The search for a product in an unknown supermarket is a problem that everyone is familiar with and it therefore is an illustrative instance of the kind of search problems we want to tackle with the techniques presented in this article. Even for humans [1] this task is not an easy one and we will therefore also compare our search techniques to the performance of human participants that took part in a field study conducted in a real supermarket [2]. However, the supermarket is just an example scenario. Searching for objects or places in offices or domestic environments is conceptually similar. All we assume is that the environment is structured and the object arrangements exhibit some spatial dependencies such that a generalization to an unknown yet similarly structured environment is possible. We regard this as a rather weak assumption that holds for a huge variety of man-made environments. We thus strive for a general way to model, learn, and utilize background knowledge such that a mobile robot is able to find an object more efficiently than it would have been possible without such domain-specific knowledge. For this, we present and evaluate two approaches and provide alternative views on the search problem.

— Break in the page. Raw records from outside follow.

First-principles data

When InSbNAs (space group P3m1, #156) (on the lattice of InGaNAs) is calculated with r2SCAN (remark: doubtful), the ⟨vF⟩ is 4.877 10⁵ m/s.
When VSe (space group P6_3/mmc, #194) (on the lattice of VP) is calculated with WC (remark: doubtful), the ⟨vF⟩ is 3.769 10⁵ m/s.
We ran WC on Cu2InSn (space group P4/mmm) (on the lattice of Ag2InSn) and found that its ⟨vF⟩ is 10.67 10⁵ m/s.
When dhcp Al (started as P63/mmc) is calculated with r2SCAN (remark: doubtful), the ⟨vF⟩ is 13.57 10⁵ m/s.
When Cd2RuLi (space group Fm-3m, #225) is calculated with PBEsol, the ⟨vF⟩ is 4.302 10⁵ m/s.
We ran WC on Sn (space group Pm-3m) (remark: doubtful) and found that its ⟨vF⟩ is 13.30 10⁵ m/s.
When B2 IrAl (space group Pm-3m) is calculated with LDA, the ⟨vF⟩ is 4.014 10⁵ m/s, the direction-averaged ωp is 4.422 eV and the mean ρ0 × λ over crystal directions is 22.89 10⁻¹⁶ Ω m².
We ran LDA on NiAs-type CrAs (remark: doubtful) and found that its ⟨vF⟩ is 3.308 10⁵ m/s.
When PtPdAsI (space group P3m1, #156) is calculated with PBEsol (remark: doubtful), the ⟨vF⟩ is 3.295 10⁵ m/s.
When B11 AgTi (space group P4/nmm, #129) (+1.5% biaxial strain in the (001) plane) is calculated with PBE (remark: doubtful), the ⟨vF⟩ is 2.799 10⁵ m/s.
We ran r2SCAN on L12 Ag3Au (space group Pm-3m) (remark: doubtful) and found that its ⟨vF⟩ is 11.04 10⁵ m/s.
We ran WC on IrAl2 (space group P4/mmm, #123) (remark: doubtful) and found that its ⟨vF⟩ is 8.379 10⁵ m/s.
When B2 CuPd (space group Pm-3m, #221) is calculated with MS2, the ⟨vF⟩ is 3.697 10⁵ m/s.
We ran r2SCAN+rVV10 on Pd3Sc (space group Pm-3m, #221) (on the lattice of LaPd3) and found that its ⟨vF⟩ is 4.088 10⁵ m/s.
When Au (space group Im-3m, #229) is calculated with PBEsol, the ⟨vF⟩ is 14.06 10⁵ m/s, the elastic modulus C11 is 166.8 GPa, the elastic modulus C12 is 177.0 GPa and the elastic modulus C44 is 72.39 GPa.
We ran rSCAN on Al3Ni (space group R-3m, #166) (+1.5% biaxial strain in the (0001) plane, other dimensions held) (remark: doubtful) and found that its ⟨vF⟩ is 6.937 10⁵ m/s.
We ran RPBE on Zn2VLa (space group P4/mmm, #123) (remark: not the ground state) and found that its ⟨vF⟩ is 2.422 10⁵ m/s, its spin polarisation of the electronic states near the Fermi level is -1.76 % and its highest spin moment of any atom is 1.639 μ_B.
When SnIn (space group P6_3/mmc, #194) is calculated with r2SCAN (remark: doubtful), the ⟨vF⟩ is 10.36 10⁵ m/s and the relative energy E_rel (reference: Cmme structure) is 3.84 meV/atom.
When B2 RhMg is calculated with PBE, the ⟨vF⟩ is 5.782 10⁵ m/s.
When full-Heusler InCo2Fe (-1.5% biaxial strain in the (001) plane) is calculated with PBE, the ⟨vF⟩ is 5.091 10⁵ m/s, the highest spin moment of any atom is 2.810 μ_B, the ΔE vs. the undeformed cell is 3.056 meV/atom and the average in-plane stress (σxx + σyy)/2 (tensile > 0) is -2.319 GPa.
We ran PBEsol on Mg2PdZn (space group P4/mmm) (-3% uniaxial strain along [110], other dimensions held) (remark: doubtful) and found that its ⟨vF⟩ is 9.380 10⁵ m/s and its ΔE vs. the undeformed cell is 8.241 meV/atom.
We ran r2SCAN+SOC on TaN (space group P63mc) (remark: doubtful) and found that its ⟨vF⟩ is 2.750 10⁵ m/s.
We ran PBEsol on L10 CuNi (space group P4/mmm, #123) and found that its ⟨vF⟩ is 2.791 10⁵ m/s.
When Sb (space group Pm-3m, #221) is calculated with WC, the ⟨vF⟩ is 15.82 10⁵ m/s.
We ran PBE on Cu3Au-type Ir3Sc (remark: doubtful) and found that its ⟨vF⟩ is 3.994 10⁵ m/s.
We ran PBE+D3(BJ) on hexagonal close-packed Zn (+2% uniaxial strain along [0001]) (remark: doubtful) and found that its ⟨vF⟩ is 14.58 10⁵ m/s and its ΔE vs. the undeformed cell is 2.867 meV/atom.
We ran WC on Janus MoSSe (space group P3m1) (on the lattice of GeSSe) and found that its ⟨vF⟩ is 2.269 10⁵ m/s.
When PbGe (space group P6_3mc, #186) is calculated with PBEsol (remark: doubtful), the ⟨vF⟩ is 4.724 10⁵ m/s.
We ran PBE on Se (space group C2/m) and found that its ⟨vF⟩ is 5.734 10⁵ m/s.
When ScNi (space group Pm-3m, #221) (-3% biaxial strain in the (001) plane) is calculated with PBEsol, the ⟨vF⟩ is 6.024 10⁵ m/s and the average in-plane stress (σxx + σyy)/2 (tensile > 0) is -6.389 GPa.
We ran PBE+D3(BJ) on TiS2 (space group P-3m1, #164) (+1% biaxial strain in the (0001) plane) and found that its ⟨vF⟩ is 3.115 10⁵ m/s, its ΔE vs. the undeformed cell is 1.575 meV/atom and its average in-plane stress (σxx + σyy)/2 (tensile > 0) is 1.657 GPa.
We ran r2SCAN on RbI3 (space group I4/mmm, #139) and found that its ⟨vF⟩ is 4.949 10⁵ m/s.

Calculated properties

1. CrScO4 (I41/amd): PBEsol+DMFT largest long-lived d-shell local moment in the paramagnetic state 0.977 μB, maximum short-time (τ = 0) d-shell moment 1.831 μB
2. Nb2Mn3Ge (P63/mmc), Bi substituting for Ge, 25% Bi: PBEsol+DMFT largest long-lived d-shell local moment in the paramagnetic state 1.233 μB, maximum short-time (τ = 0) d-shell moment 2.300 μB
3. Zr6FeGa2 (P-62m): PBEsol+DMFT largest long-lived d-shell local moment in the paramagnetic state 0.187 μB, maximum short-time (τ = 0) d-shell moment 1.762 μB, m*/m_band 1.043
4. TiCoNi2Si2 (P21/m), neutral Ni vacancy (4-fold site), 24-atom cell: PBEsol+DMFT largest long-lived d-shell local moment in the paramagnetic state 0.204 μB, maximum short-time (τ = 0) d-shell moment 1.629 μB
5. MgTiZn2 (Fm-3m), (110) surface, 4.5 Å film: PBEsol+DMFT largest long-lived d-shell local moment in the paramagnetic state 0.770 μB, maximum short-time (τ = 0) d-shell moment 1.979 μB, m*/m_band 1.438
6. NiMnSrGe2 (I-4m2), neutral vacancy on the manganese sublattice, 25-atom cell: PBEsol+DMFT largest long-lived d-shell local moment in the paramagnetic state 2.831 μB, maximum short-time (τ = 0) d-shell moment 3.188 μB
7. MnAlB (C2/m), (010) surface, 8.7 Å film: PBEsol+DMFT largest long-lived d-shell local moment in the paramagnetic state 2.478 μB, maximum short-time (τ = 0) d-shell moment 2.918 μB
8. Au4VSc (P4/mmm), neutral gold on the scandium site, 24-atom cell: PBEsol+DMFT largest long-lived d-shell local moment in the paramagnetic state 2.615 μB, maximum short-time (τ = 0) d-shell moment 2.995 μB
9. Ti3AuH3 (Pm-3n), neutral C interstitial, 28-atom cell: PBEsol+DMFT largest long-lived d-shell local moment in the paramagnetic state 0.286 μB, maximum short-time (τ = 0) d-shell moment 1.656 μB
10. Pt2CoFe2Mn (P4mm): PBEsol+DMFT largest long-lived d-shell local moment in the paramagnetic state 2.430 μB, maximum short-time (τ = 0) d-shell moment 2.731 μB
11. CuFeHf2 (Fm-3m): PBEsol+DMFT largest long-lived d-shell local moment in the paramagnetic state 0.433 μB, maximum short-time (τ = 0) d-shell moment 1.758 μB, m*/m_band 1.344
12. PdHf6Sb (Pm-3): PBEsol+DMFT largest long-lived d-shell local moment in the paramagnetic state 0.000 μB, maximum short-time (τ = 0) d-shell moment 0.858 μB, m*/m_band 1.001
13. Al4Co3FeMn4 (I4mm): PBEsol+DMFT largest long-lived d-shell local moment in the paramagnetic state 1.784 μB, maximum short-time (τ = 0) d-shell moment 2.269 μB
14. (1 1 0) PdMn2Hf3 surface (P4/mmm), 4.5 Å film: PBEsol+DMFT largest long-lived d-shell local moment in the paramagnetic state 1.956 μB, maximum short-time (τ = 0) d-shell moment 2.686 μB, m*/m_band 2.829
15. cubic indium nitride, substitutional nickel impurity at the indium site, 6.25% Ni: PBEsol+DMFT largest long-lived d-shell local moment in the paramagnetic state 2.574 μB, maximum short-time (τ = 0) d-shell moment 2.645 μB
16. (1 0 0) ZnNiHf2N surface (P4/nmm), 6.8 Å film: PBEsol+DMFT largest long-lived d-shell local moment in the paramagnetic state 0.084 μB, maximum short-time (τ = 0) d-shell moment 1.025 μB, m*/m_band 1.088
17. 1T-vanadium diselenide: PBEsol+DMFT largest long-lived d-shell local moment in the paramagnetic state 0.614 μB, maximum short-time (τ = 0) d-shell moment 1.928 μB
18. FeMn2V3 (P4/mmm), substitutional chromium impurity at the manganese site, 1 in 8: PBEsol+DMFT largest long-lived d-shell local moment in the paramagnetic state 0.814 μB, maximum short-time (τ = 0) d-shell moment 2.014 μB
19. CrZr7N8 (R-3m): PBEsol+DMFT largest long-lived d-shell local moment in the paramagnetic state 2.449 μB, maximum short-time (τ = 0) d-shell moment 2.776 μB
20. Fe3CrNb2 (R-3m), substitutional copper impurity at the chromium site, 1 in 4: PBEsol+DMFT largest long-lived d-shell local moment in the paramagnetic state 0.580 μB, maximum short-time (τ = 0) d-shell moment 1.989 μB
21. SrPdGa2 (R-3m), (11-20) surface, 4.3 Å film: PBEsol+DMFT largest long-lived d-shell local moment in the paramagnetic state 0.014 μB, maximum short-time (τ = 0) d-shell moment 0.631 μB, m*/m_band 1.004
22. (1 1 0) Ru2BaO8 surface (C2/m), 14.1 Å film: PBEsol+DMFT largest long-lived d-shell local moment in the paramagnetic state 0.618 μB, maximum short-time (τ = 0) d-shell moment 1.734 μB
23. (0 1 0) FeMnS3 surface (P21/m), 6.5 Å film: PBEsol+DMFT largest long-lived d-shell local moment in the paramagnetic state 1.452 μB, maximum short-time (τ = 0) d-shell moment 2.346 μB, m*/m_band 2.345
24. MnYGe (Pnma): PBEsol+DMFT largest long-lived d-shell local moment in the paramagnetic state 3.109 μB, maximum short-time (τ = 0) d-shell moment 3.362 μB
25. PdHF6 (C2/m): PBEsol+DMFT largest long-lived d-shell local moment in the paramagnetic state 0.589 μB, maximum short-time (τ = 0) d-shell moment 1.326 μB
26. Hf2ZrTiN4 (P4/mmm), C substituting for N (next to 4 Hf and 2 Zr), 1 in 16: PBEsol+DMFT largest long-lived d-shell local moment in the paramagnetic state 0.204 μB, maximum short-time (τ = 0) d-shell moment 1.473 μB
27. niobium monoxide (Pm-3m), substitutional indium impurity at the niobium site, 1 in 12: PBEsol+DMFT largest long-lived d-shell local moment in the paramagnetic state 0.104 μB, maximum short-time (τ = 0) d-shell moment 1.587 μB
28. Ca3NiAl3Si2 (P-62m), (10-10) surface, 17.7 Å film: PBEsol+DMFT largest long-lived d-shell local moment in the paramagnetic state 0.048 μB, maximum short-time (τ = 0) d-shell moment 0.961 μB, m*/m_band 1.032
29. perovskite yttrium scandate, substitutional iron impurity at the scandium site, 12.5% Fe: PBEsol+DMFT largest long-lived d-shell local moment in the paramagnetic state 4.699 μB, maximum short-time (τ = 0) d-shell moment 4.728 μB
30. (11-20) CrAuTe2 surface (R-3m), 3.9 Å film: PBEsol+DMFT largest long-lived d-shell local moment in the paramagnetic state 3.634 μB, maximum short-time (τ = 0) d-shell moment 3.842 μB
31. (1 1 0) ZnCuPd3 surface (Cmcm), 7.9 Å film: PBEsol+DMFT largest long-lived d-shell local moment in the paramagnetic state 0.011 μB, maximum short-time (τ = 0) d-shell moment 0.518 μB
32. (1 0 0) VTi2C3 surface (I4/mmm), 4.5 Å film: PBEsol+DMFT largest long-lived d-shell local moment in the paramagnetic state 0.120 μB, maximum short-time (τ = 0) d-shell moment 1.769 μB, m*/m_band 1.106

The first approach is a reactive search technique that only depends on local information about the objects in the robot’s vicinity when deciding where to search next. This approach emphasizes the sequential nature of the search process, which is a sequential decision making process. Being in a certain state we must choose among a set of available actions. In this setting, background knowledge can be encoded as a state-to-action mapping, a policy, that tells us what to do in a certain situation. In the supermarket scenario, a state includes the currently observed objects in direction of the different aisles and the available actions correspond to the aisle we may choose to visit next. To learn this state-to-action mapping, we draw on ideas from imitation learning [3]. In particular, we want to imitate a simulated robot that exhibits an optimal search behavior by approaching the target object on the shortest path. In each visited state of a demonstrated example path, the robot takes a certain action and discards the other available actions in this state. Thereby, it provides positive and negative examples of state-action pairs to be taken or not, respectively. These examples can be used to learn a classifier for state-action pairs, which yields a classifier-based policy representation [4]. This might either be a multi-class classifier that directly outputs the action to be taken in a given state, or it might be a binary classifier that labels each available action in a state as promising or non-promising (if there is a tie, we may choose randomly among the promising actions). The latter has been empirically shown [4] to yield policies that perform better than the ones that are represented by multi-class classifiers. We use decision trees as binary classifiers which result in compact policy representations that resemble search heuristics like the above-mentioned heuristic for finding yogurt.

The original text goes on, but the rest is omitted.